I guess it’s concerning because, as the camp director says, these are the next generation of voters in our country. I know (or hope?) that this is an isolated group of evangelicals and that this is not how most of them go about things, but I have to wonder if their childhood isn’t being corrupted for something Jesus didn’t intend?

Perhaps I’d feel differently if they were talking about “education” rather than “training.” That word really has the connotation of preparing for a battle or war.

I don’t think I like where this is going.

9 thoughts on ““Education” vs “Training”…”

  1. The evangelical movement is a paradox, as I see it. I really don’t think that their theology is all that crazy, it’s just that they have this sort of militant glossed over feeling about them that no matter what everything they know could never be changed. I really think they fall onto the other side of Christianity from people who seem to just go about the business of making other people think they’re Christian. This side just wants to not be so afraid of dying and like the company they are in to know they are church going but don’t really seem to love God wholeheartedly. Then you have this other side who really think that wholeheartedly means to submit unquestionably to the whims of what our society/culture have us believe the bible means. ie- We’re made from dust? Surely from some special dust that God added water to and sculpted us from– God has to be in our little box and could not have possibly made us, literally from dust, through some scientific process that is complex and beautiful and has many themes from the bible latent in its acceptance.

    I think the magic lies somewhere in between these two extremes of Christianity. Questioning is a powerful evidence of faith. Of course, I also think you should do and live in a way that you are wholly convinced is of God. It matters where your heart is, right?

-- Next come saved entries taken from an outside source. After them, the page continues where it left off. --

Calculated properties

Formula; Space group; Case; Method; Remark; Calculated band gap [eV]; experimental value
B1 YN; -; -; HSE06; -; 1.08; band gap = 1.5 eV
Au5Al2; #139; at 2.5 GPa; MN12-L; -; 0.00; Au5Al2 (orthorhombic) at ambient pressure: band gap = 0 eV (metallic, no gap)
LaYH2I4; #12; -; HSE03; -; 3.41; -
SnGeSeTe; #160; +2% biaxial strain in the (10-10) plane; Hartree-Fock; -; 4.19; -
BaCuF6; #166; -; PBEsol; -; 0.00; -
LaNi2C4; I41/amd; -; PBEsol; -; 0.00; -
C40H60N2O6; #2; -; rVV10; -; 1.23; C40H60N2O6 (P-1): optical gap = 1.91 eV (film, optical absorption)
NbFe2Al; #123; -; HSE06; -; 0.00; -
CdMg3O4; #166; -; M06-SX; -; 4.30; -
Sr4Zn3Ga; #25; -; HSE06; -; 0.00; -
NpAlGa; #156; -; HSE06; -; 0.00; -
Ag3LaGa2O6; C2/m; -; PBEsol; -; 1.05; -
MgCu2ZnO4; #25; -; HSE06; doubtful; 0.79; -
Cu2ZnSnS4; I-4; +0.8% biaxial strain in the (110) plane; PBEsol; doubtful: the gap is so narrow that the bands may be crossed or inverted; 0.13; -
Ni2Cu7; #162; -; HSE06; -; 0.00; -
W2TiSe6; #187; -; GFN1-xTB (tight binding); doubtful: it relaxed to a cell whose proportions differ from the given one's by over 8%; 0.00; -
Gd2B3C2; #65; +1.5% uniaxial strain along [001]; HSEsol; -; 0.00; -
CuAgBiF8; #8; -0.75% uniaxial strain along [100]; HSE06; -; 1.50; -
YInCl6; #15; -; v2-sregTM; -; 3.94; -
TiIr; P4/mmm; -; HSE06; -; 0.00; TiIr (phase not stated): band gap = 0 eV (a metal, no gap)
BeCdZnSe3; #44; -3.6% uniaxial strain along [010], other dimensions held; HSE06; -; 2.37; -
C16H48Ge4Tl2P2; #2; -; evGW0@r2SCAN; -; 5.54; -
Pb3Zn4Se7; #8; -; PBEsol; -; 0.84; -
wurtzite BP; #186; -; HSE06; -; 1.67; BP (F-43m): band gap = 2.0 eV (298 K)
ScCr2AlO6; #146; -0.8% uniaxial strain along [0001]; HSE06; -; 4.47; -
SnGe4Se5; #71; -2% uniaxial strain along [001]; HSE06; -; 0.00; -
ZrNi3Ge2Si2; Pm; +1.8% shear strain between [010] and [100]; HSE06; -; 0.00; -
BaSrGe4; #10; -; PBEsol; -; 0.00; -
CrFe4Ni3; #5; -; r2SCAN; doubtful; 0.00; -
LaAuS2; #58; -; HSE06; -; 2.44; -
Mg2HgSSe2; Cmc21; on the lattice of Cd2HgSSe2; SCAN0; -; 3.14; -
2H delafossite CuGaO2; -; -; PBEsol+D3(BJ); -; 0.94; CuGaO2 (phase not stated): optical gap = 3.6 eV (direct absorption edge, at F and L points)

  2. the good news here being that evalengetical lunatic children are a significant minority. Even I was an apologist when I was 10. I, of course, fall into the “child of Christian parents” camp, instead of “Christian child” camp, so take that for what it is.

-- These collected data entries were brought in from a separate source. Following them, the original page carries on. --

Simulation summary

DFT-HSE06 gives IrCo4Ag (space group P3m1) a calculated energy gap of 0.00 eV.
In the lab, GaP0.75As0.25 (alloy, F-43m) shows a band gap of 2.12 eV (300 K, indirect, single-crystal epitaxial film, optical measurement). TASK predicts that Ga4P3As (space group #160) has a calculated energy gap of 2.17 eV.
In experiments on PdSe2 (orthorhombic, Pbca), the band gap is 0.4 eV (polycrystal, thermal gap, p-type). DFT-PBEsol predicts that cubic PdSe2 (strained +5.4% in shear between [110] and [001]) has a calculated energy gap of 0.00 eV.
CAM-B3LYP gives KLiTlSb (space group #160) a calculated energy gap of 2.62 eV.
Experimentally, Ba0.5Sr0.5TiO3 (alloy, Pm-3m) has an optical gap of 3.96 eV (film). HSE12 predicts that BaSrTi2O6 (space group Pmm2) has a calculated energy gap of 4.14 eV.
BLYP predicts that TlFeCl6 (space group #148) (spin-parallel state) has a calculated energy gap of 0.30 eV.
DFT-r2SCAN gives Na2SrSe2 (space group #164) (under biaxial strain of -2% in the (11-20) plane) a calculated energy gap of 3.10 eV.
HSEsol gives Na2ZnBr4 (space group #65) (under biaxial strain of +2% in the (001) plane) a calculated energy gap of 4.32 eV.
Experiment gives unstrained ZnTiO3 (R-3) a band gap of 3.06 eV. evGW@r2SCAN gives ZnTiO3 (space group #62) (with the lattice vectors of CdTiO3) a calculated energy gap of 4.46 eV.
DFT-HSE06 predicts that SrAu2GeS2Se2 (space group #5) (remark: doubtful: the cells may differ in a second way, such as a distortion that only some of them made, so their differences needn't come from the stated change) has a calculated energy gap of 1.93 eV.
mBEEF gives Fe10SnPb (space group #12) a calculated energy gap of 0.00 eV.
DFT-PBEsol gives Sc3CdIr4Rh4Al4 (space group #215) a calculated energy gap of 0.00 eV.
When unstrained Ag2ZnSiS4 (Pc) is measured, the optical gap is 3.28 eV (at an unstated temperature, by diffuse reflectance spectroscopy). DFT-PBEsol gives Ag2ZnSiS4 (space group Pc) (+1.5% uniaxial strain along [001]) a calculated energy gap of 1.67 eV.
B1WC predicts that Mg6TiO8 (space group #225) has a calculated energy gap of 5.29 eV.
PBEsol+DMFT predicts that Z phase (NbCrN) (under biaxial strain of +1.6% in the (100) plane) has a calculated energy gap of 0.00 eV.
WC gives GaAl4N5 (space group I4/m) (-4.5% uniaxial strain along [100]) a calculated energy gap of 3.23 eV.
SCAN predicts that Hf2TiW3C2 (space group #156) (+2.25% equibiaxial strain in (0001), other strain components zero) has a calculated energy gap of 0.00 eV.
DFT-HSE06 predicts that RuAgF6 (space group #163) has a calculated energy gap of 1.92 eV.
When Mg2Si (antifluorite, Fm-3m) is measured, the band gap is 0.77 eV (0 K). DFT-r2SCAN predicts that anticotunnite Mg2Si has a calculated energy gap of 0.00 eV.
PBEsol+SOC predicts that CePt2Zn3 (space group #191) has a calculated energy gap of 0.00 eV.
SOGGA11 predicts that Ni4AgSn2Sb (space group #139) (with the lattice vectors of Ni4InSn2Sb) has a calculated energy gap of 0.00 eV.
r2SCAN+rVV10 predicts that Nb3VAu2 (space group #2) has a calculated energy gap of 0.00 eV.
rVV10 predicts that C2P2O6Te2 (space group #15) (at 6 GPa) has a calculated energy gap of 1.09 eV.
GW (G₀W₀@r2SCAN) gives a sheet of WMoS3Se (-1% uniaxial strain in its plane, at right angles to a shortest lattice vector) a calculated energy gap of 2.66 eV.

  3. I think, Nathan and Stu, that my main problem with it is that these kids aren’t being taught about critical thinking, and I wonder if those that aren’t critically thinking about their faith are more likely to reject their faith later on. Those who are taught to _think_ about what they believe, in my opinion, may be more likely to integrate new information and edit/remove old information from what they believe. Those who are _not_ taught to think about it from a young age don’t know how to modify what they know, and thus group it all together and assume that when/if one part is disproved, all the rest of it is as well.

    I guess I’m saying that I wouldn’t care nearly as much about these kids believing what they believe if I had the impression that their parents had given them a _choice_. Otherwise, it may as well be brainwashing…

  4. Honest question: Do you know of any kids who were raised with a Christian upbringing who were also taught to think critically about their faith, other than yourself? Is that even possilble with younger kids? The only kids I know who taught to think about what they were actively being taught in their church were Unitarian.

  5. Once, they let me be a youth director- and I had kids that were 6 and kids that were 17. It was challenging, but my most memorable day was talking to them about believing what people told them. They all thought of themselves as owning their own faith- but simple questions like, “what fruit was eaten at the garden of eden?” or, “how many wisemen were there?” really struck them when they were challenged to own up to their answers and find, in the bible, what they had always held true. It opens up a critique in their mind of all the even more important things they have learned. One of them asked if people were just lying to them about that stuff, and the best answer I had was just that they kind of were, but they don’t really know that they are because they have also been lied to. Watching them just blossom with questions after that day really just shows me that thinking and questioning is so much better than just glossed over, passed down, misunderstood belief in a cultural legend surrounding a real truth.